Avenue of Fashion Business Association maintains a style for passion

1917 American Bistro on Livernois Avenue
In the 1950s, and well into the 1970s, few streets in Detroit, or around the region, resonated with more pizzazz, style and class than Livernois Ave., famously tagged:  The Avenue of Fashion.  In its heyday, The Avenue of Fashion, which was largely located between 7 and 8 Mile Roads, was a Mecca for big-name businesses, smaller high-end retail shops, art galleries, hair salons, bookstores, restaurants, night clubs, and many other establishments that specialized in fashionable clothes, shoes, and accessories.
Some of the well-known businesses that called The Avenue home included B. Siegel, Sibley’s Shoes, Jacobson’s, Billy’s Clothing Store, the House of Morrison Shoe Repair and Leather Care, and many more. There was also the world’s famous Baker’s Keyboard Lounge, one of the nation’s most storied jazz clubs.
“The Avenue of Fashion was, and still is, known all over the world, “said Dolphin Michael, president of the Avenue of Fashion Business Association.  “I’ve gone to Europe and mentioned The Avenue of Fashion and people knew exact what and where I was talking about in Detroit.”
Today, according to Michael, many of the well-known businesses of yesteryear are long gone.  Yet, a few have weathered the economic storms that Detroit has endured over the past few decades.
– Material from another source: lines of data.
First-principles data

Al substituting for Zn in InGaZnO4 (R3m) (1 in 4) was studied in DFT-PBEsol, where its lattice constant a equals 3.328 Å, its lattice constant c equals 25.68 Å, its mean distance from the doped site to its 4 nearest neighbours equals 1.826 Å and its change in volume per atom equals 0.145 %.

CCa₃Te (Pm-3m) was studied in MACE-MPA-0 (machine-learned potential), where its bulk modulus equals 41 GPa.

The (11-20) surface of CdSnSb2 (P3m1) (9.2 Å film) was studied in optB88-vdW, where its electron affinity equals 4.42 eV.

As₂GeOSi (Cc) was studied in PBE+D3(BJ) (remark: doubtful: it includes the strain energy of another functional's geometry), where its formation energy equals -0.51 eV per atom.

A neutral copper interstitial defect in O₂Si (Pna2₁) (24-atom cell) was studied in HSEsol, where its calculated gap between filled and empty levels equals 0.881 eV, its net spin moment of the cell equals 1 μB and its largest spin moment on one atom equals 0.195 μB.

Within DFT (r2SCAN), Mo₅Ti₂(001) surface (C2/m) (13.9 Å film) is found to have a density of states within about 0.2 eV of the Fermi level of 0.969 states/eV per atom.

A neutral vacant indium site (site 2 of 2) in AlIn₂N₃ (Cmc2₁) (24-atom cell) was studied in DFT-PBEsol (remark: doubtful), where its largest spin moment on one atom equals 0.501 μB.

C₂HfSi(11-20) surface (R3m) (9.9 Å film) was studied in PBE0@PBE, where its calculated smallest direct gap equals 2.406 eV.

Within DFT-PBEsol, AlGa₂InO₆ (R3) is found to have a formation energy of -2.12 eV per atom.

A neutral Ge vacancy in GeSi3 (P-4m2) (64-atom cell, Si-rich) was studied in DFT-PBE (remark: doubtful: it includes the strain energy of another functional's geometry), where its formation energy equals 3.30 eV.

Germanium at the phosphorus position in CNa₂O₇PSc (P2₁/m) (1 in 4) was studied in DFT-PBE, where its net spin moment of the cell equals 1 μB and its largest spin moment on one atom equals 0.070 μB.

The (001) surface of rock-salt ScSb (Fm-3m) (8.8 Å film) was studied in RPBE (remark: doubtful: it includes the strain energy of another functional's geometry), where its surface energy equals 0.42 J/m².

Within DFT-PBEsol, GaAl3As4 (Pm) is found to have a formation energy of -0.39 eV per atom.

AlB2-type B₂Zr(11-20) surface (6.3 Å film) was studied in DFT (LDA), where its density of states within about 0.2 eV of the Fermi level equals 0.407 states/eV per atom.

L10 FeNi(110) surface (10.5 Å film) was studied in WC (remark: doubtful), where its spin polarisation near the Fermi level equals -55.64 %.

Within DFT-PBE, a sheet of In4Ga2Se3S3 is found to have an energy of mixing from In2GaSe3 and In2GaS3 as such sheets of 5.534 meV/atom.

GeSSe₃Sn (Cm) was studied in PET-OMAD-S+D3(BJ) (machine-learned potential), where its volume equals 21.2 Å³ per atom.

Within SevenNet-0 (machine-learned potential), nitrogen at the oxygen position (site 2 of 5) in monoclinic O₃Sc₂ (1 in 18) is found to have a substitution energy of 5.07 eV.

S₂SeSnTeW (P3m1) was studied in rVV10, where its lattice constant a equals 3.579 Å and its lattice constant c equals 12.77 Å.

As₃GaIn₂(100) surface (I-4m2) (8.4 Å film) was studied in DFT-PBEsol, where its electron affinity equals 4.04 eV.

C₂N₄NbTa₄W (Imm2) was studied in DFT (LDA), where its volume equals 11.1 Å³ per atom.

Within DFT-PBE, AuCuSb₂ (P-3m1) is found to have a volume of 22.0 Å³ per atom.

A neutral vacant lithium site (14-fold site) in α-H₂LiN (32-atom cell) was studied in DFT (LDA), where its calculated widest gap near the Fermi level equals 2.779 eV and its calculated gap between filled and empty levels equals 0.000 eV.

A neutral vacant hafnium site in HfTe₂ (P-3m1) (27-atom cell, Hf-rich) was studied in DFT-PBE (remark: doubtful: it includes the strain energy of another functional's geometry), where its formation energy equals 3.81 eV.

sherwood forest art galleryWhile many of the early businesses on The Avenue of Fashion were owned by white and Jewish people, the black-owned House of Morrison Shoe Repair and Leather Care set up shop in 1954, and is still operational.  Other African American-owned stores that have early roots on The Avenue of Fashion are Mozell’s Beauty Lounge and Terry’s Place Wigs & Lashes, both of which are now operated by third and fourth generations of family members.
“My mother and father started this establishment on The Avenue of Fashion in 1973,” said Joe “JoJo” Lanier, Jr.” who operates Terry’s Place, and is the historian for the Avenue of Fashion Business Association.  “When my family moved on Livernois, it was booming with stores and shoppers. They (white/Jewish business owners) looked at us and thought that we would never survive…but we have.”
Helping such long-time businesses and newer businesses to not only survive, but to strive, is a major mission of the Avenue of Fashion Business Association, which is more than four decades old.
Inspire Serenity art gallery
“Our mission is to revitalize the area, provide jobs for those in the community and to maintain and grow a community where we (black people) can have ownership and be empowered in our own community,” said Michael.  “Therefore, if any of the businesses have concerns, we try to address them. We don’t exclude any business.  If you own a business on The Avenue of Fashion, you are part of this business association.”
Michael estimates that there are about 166 businesses in the area, with 100 or so active and attend the Association’s meetings on the second Wednesday of each month.
“We really focus on issues aimed at keeping The Avenue of Fashion clean from blight, safe from crime, and stable for business owners and those who shop in the area,” said Michael.  “The Association wants people to come out and either discover or rediscover the wonderful businesses that are on The Avenue of Fashion, which overwhelming are African American owned.”
Michael believes that The Avenue may never return to its days of the 1960s and 1970s.  However, he is optimistic that the fashion strip will always live up to its name of having fashionable shops, trendy restaurants, and great specialty shops and stores like Simply Casual.
Michael also points to The Avenue continuing to attract new restaurants, such as Mr. FoFo Delicatessen that will open soon, as well as Bucharest Grill.  They will join many established eateries, such as 1917 American Bistro and Kuzzo’s Chicken & Waffles.
“We want this area to continue to be a vibrant place,” said JoJo Lanier, Jr.  “Much of the attention right now has been given to businesses investing and building up downtown, Midtown, Corktown, and other areas of the town.   We feel that our rich history on The Avenue of Fashion is worthy of investing and building up as well.”
Michael agrees.
“The Association will continue to help current and future businesses on The Avenue of Fashion grow,” said Michael. “There are few places in the city where people can find great places to shop, dine, and meet friends, family, and colleagues like on The Avenue of Fashion.  We want everybody to know that we are about attracting new ideas, in a new way for current and future businesses and shoppers.”